When the glowing sphere made its downward descent upon Times Square this past weekend, it signaled—as it always does—an opportunity to look ahead to another year of possibilities (good or bad we of course cannot know). I’m going to take the opposite approach here—instead looking back on some round-number Twins anniversaries related to this new year. Throughout the next 360-or-so days, I’ll be checking in on 2013 & 2003 milestones—the ones I remember from personal experience. But for now, let’s start with those that transpired “before my time”...
1963: 91-70; 3rd in American League
- Despite the second straight strong campaign and drawing 1.4 million fans (tops in the AL), the ‘63 Twins couldn’t surpass the 104-67 Yankees (this being pre-divisional play). Camilo Pascual (21-9, 248.1 IP, 18 CG, 3 SHO, 148 ERA+) & Bill Dailey (108.2 IP, 21 SV, 183+) paced the pitching staff, while the “usual suspects” of Harmon Killebrew, Earl Battey, and Bob Allison led the offensive onslaught. Jimmie Hall (33 HR, 136 OPS+) and Rich Rollins (.307 BA, 122 OPS+) posted career-best campaigns at the dish.

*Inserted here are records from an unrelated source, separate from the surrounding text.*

Calculated properties

Calculations on an O atom (neighbours Ga at 1.81 Å (which has 3 O), Zn at 1.89 Å (4 O), In at 2.16 Å (6 O); 2.97 Å from the defect) at an O vacancy (charge +1; the missing O was bonded to 1 In, 1 Ga and 2 Zn; nearest metals Ga at 1.8 Å, Zn at 2.1 Å, Zn at 2.5 Å, In at 2.6 Å and Ga at 3.5 Å) in InGaZnO$_{4}$ quenched into the amorphous state at 3 K ps⁻¹ with r2SCAN meta-GGA (remark: not checked against measurements; a learned potential made the glass; it may ionize in a larger cell; this form is never the stable one in HSE06) yield an isotropic ¹⁷O hyperfine constant a$_{iso}$ of -43.8 MHz, a ¹⁷O hyperfine coupling A$_{xx}$ (smallest-magnitude principal value) of -34.7 MHz, a ¹⁷O hyperfine tensor eigenvalue of second-largest magnitude of -35.3 MHz and a largest-magnitude principal value of the ¹⁷O hyperfine tensor of -61.2 MHz.

Calculations on an O atom (neighbours In at 2.12 Å (which has 5 O), In at 2.14 Å (5 O), Zn at 2.14 Å (5 O), In at 2.23 Å (6 O); 3.18 Å from the defect) at an O vacancy (charge +1; the missing O was bonded to 1 In, 2 Ga and 1 Zn; nearest metals Ga at 1.8 Å, In at 1.9 Å, Ga at 2.5 Å, Zn at 2.6 Å and Ga at 3.8 Å) in non-crystalline In–Ga–Zn oxide with [In]:[Ga]:[Zn] = 1:2:1 with r2SCAN meta-GGA (remark: not checked against measurements; a learned potential made the glass; this form is never the stable one in HSE06) yield an isotropic ¹⁷O hyperfine constant a$_{iso}$ of -27.1 MHz, a ¹⁷O hyperfine coupling A$_{xx}$ (smallest-magnitude principal value) of -17.2 MHz, a ¹⁷O hyperfine tensor eigenvalue of second-largest magnitude of -17.3 MHz and a largest-magnitude principal value of the ¹⁷O hyperfine tensor of -46.7 MHz.

With HSE06 on r²SCAN geometries, we obtain for an O atom (neighbours Ga at 1.88 Å (which has 3 O), Ga at 1.97 Å (5 O), Ga at 2.03 Å (4 O); 2.02 Å from the defect) at an O vacancy holding one H (charge 0; as H on metal; the missing O was bonded to 3 Ga; nearest metals Ga at 1.8 Å, Ga at 1.8 Å, Ga at 1.9 Å, Ga at 3.1 Å and Ga at 3.7 Å) in amorphous form of Ga$_{2}$O$_{3}$ (remark: not checked against measurements; a learned potential made the glass; this form is never the stable one in HSE06) an isotropic ¹⁷O hyperfine constant a$_{iso}$ of -48.8 MHz, a ¹⁷O hyperfine coupling A$_{xx}$ (smallest-magnitude principal value) of -40.5 MHz, a ¹⁷O hyperfine tensor eigenvalue of second-largest magnitude of -40.8 MHz and a largest-magnitude principal value of the ¹⁷O hyperfine tensor of -65.1 MHz.

With r2SCAN meta-GGA, we obtain for an O atom (neighbours Ga at 1.93 Å (which has 3 O), Zn at 2.03 Å (4 O), In at 2.19 Å (5 O), In at 2.33 Å (7 O); 2.81 Å from the defect) at an O vacancy (charge +1; the missing O was bonded to 1 In, 1 Ga and 1 Zn; nearest metals Ga at 1.6 Å, In at 2.0 Å, Zn at 2.4 Å, Zn at 3.2 Å and Zn at 3.3 Å) in non-crystalline In–Ga–Zn oxide with [In]:[Ga]:[Zn] = 1:1:2 (remark: not checked against measurements; a learned potential made the glass; this form is never the stable one in HSE06) an isotropic ¹⁷O hyperfine constant a$_{iso}$ of -48.0 MHz, a ¹⁷O hyperfine coupling A$_{xx}$ (smallest-magnitude principal value) of -37.7 MHz, a ¹⁷O hyperfine tensor eigenvalue of second-largest magnitude of -37.8 MHz and a largest-magnitude principal value of the ¹⁷O hyperfine tensor of -68.4 MHz.

Calculations on an O atom (neighbours Ga at 1.85 Å (which has 4 O), Ga at 1.88 Å (4 O), In at 2.09 Å (5 O); 2.36 Å from the defect) at interstitial H (charge 0; as H on metal; nearest metals Ga at 2.0 Å, Ga at 2.7 Å, Ga at 2.8 Å, Ga at 3.0 Å and Ga at 3.1 Å) in amorphous In-Ga-O with In:Ga = 1:2 with LAK on r²SCAN geometries (remark: a learned potential made the glass; this form is never the stable one in HSE06) yield an isotropic ¹⁷O hyperfine constant a$_{iso}$ of -41.1 MHz, a ¹⁷O hyperfine coupling A$_{xx}$ (smallest-magnitude principal value) of -32.4 MHz, a ¹⁷O hyperfine tensor eigenvalue of second-largest magnitude of -32.9 MHz and a largest-magnitude principal value of the ¹⁷O hyperfine tensor of -58.1 MHz.
DFT results

## cuprite (red copper oxide), chlorine–vacancy complex ($\mathrm{Cl_{O}}$–$\mathrm{v_{O}}$), in the q = +1 charge state
r2SCAN results
remark: such values missed their lab check, which had only other elements
initial-state Cu 2p BE shift vs. pristine bulk (one atom, 0.5 Å from defect center): 0.54 eV
Cu 2p core-electron binding energy shift ΔCEBE referenced to defect-free bulk (initial-state model, mean of 3 atoms at a distance of 2.8 Å from the defect centre): 0.47 eV
Cu 2p core-electron binding energy shift ΔCEBE referenced to defect-free bulk (initial-state model, mean of 6 atoms at a distance of 3.0 Å from the defect centre): 0.58 eV
initial-state Cu 2p BE shift vs. pristine bulk (one atom, 3.2 Å from defect center): 0.78 eV
Cu 2p core-electron binding energy shift ΔCEBE referenced to defect-free bulk (initial-state model, mean of 2 atoms at a distance of 3.3 Å from the defect centre): 0.78 eV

1973: 81-81; 3rd in AL West
- The definition of mediocrity. Rod Carew (203 H, 41 SB, .350 BA, 144 OPS+) & Steve Braun (135 OPS+) defined the batsmen—pre-broadcast Bert Blyleven won 20, lost 17, and was the rock of the staff (325 IP, 25 CG, 9 SHO, 156 ERA+). Probably the most excitement all year was Tony Oliva becoming the first designated hitter to put one over the fence.
1983: 70-92; 5th AL West
- The early ‘80s were not kind to Twins Territory. Kent Hrbek (41 2B, 131 OPS+) and Mickey Hatcher (113 OPS+) led a generic offense and not one starter—Frank Viola, Ken Schrom, Albert Williams, Bobby Castillo, or Brad Havens—had an ERA+ above 114. Not that anyone showed up to the Hubert H. Humphrey Metrodome to see it (12th of 14 in AL attendance).
1993: 71-91; 5th AL West
- Following the magical 1987-1992 run, the ‘93 Twins crashed hard. The offense (Kirby Puckett, Hrbek, Chuck Knoblauch, etc.) was fine, and Chip Hale became a pinch-hitting legend (213 PA, .333 BA). The pitching? It was worse than this. Kevin Tapani & Scott Erickson fell hard, and you can be forgiven for forgetting—or trying to—Willie Banks, Jim Deshaies, George Tsamis, Brett Merriman, & Pat Mahomes (not his pigskin-slinging offspring). But at least hometown boy Dave Winfield notched his 3,000th hit in Twins duds.
Not exactly four banner years in Minnesota baseball history—but perhaps you have some memories of those seasons/players?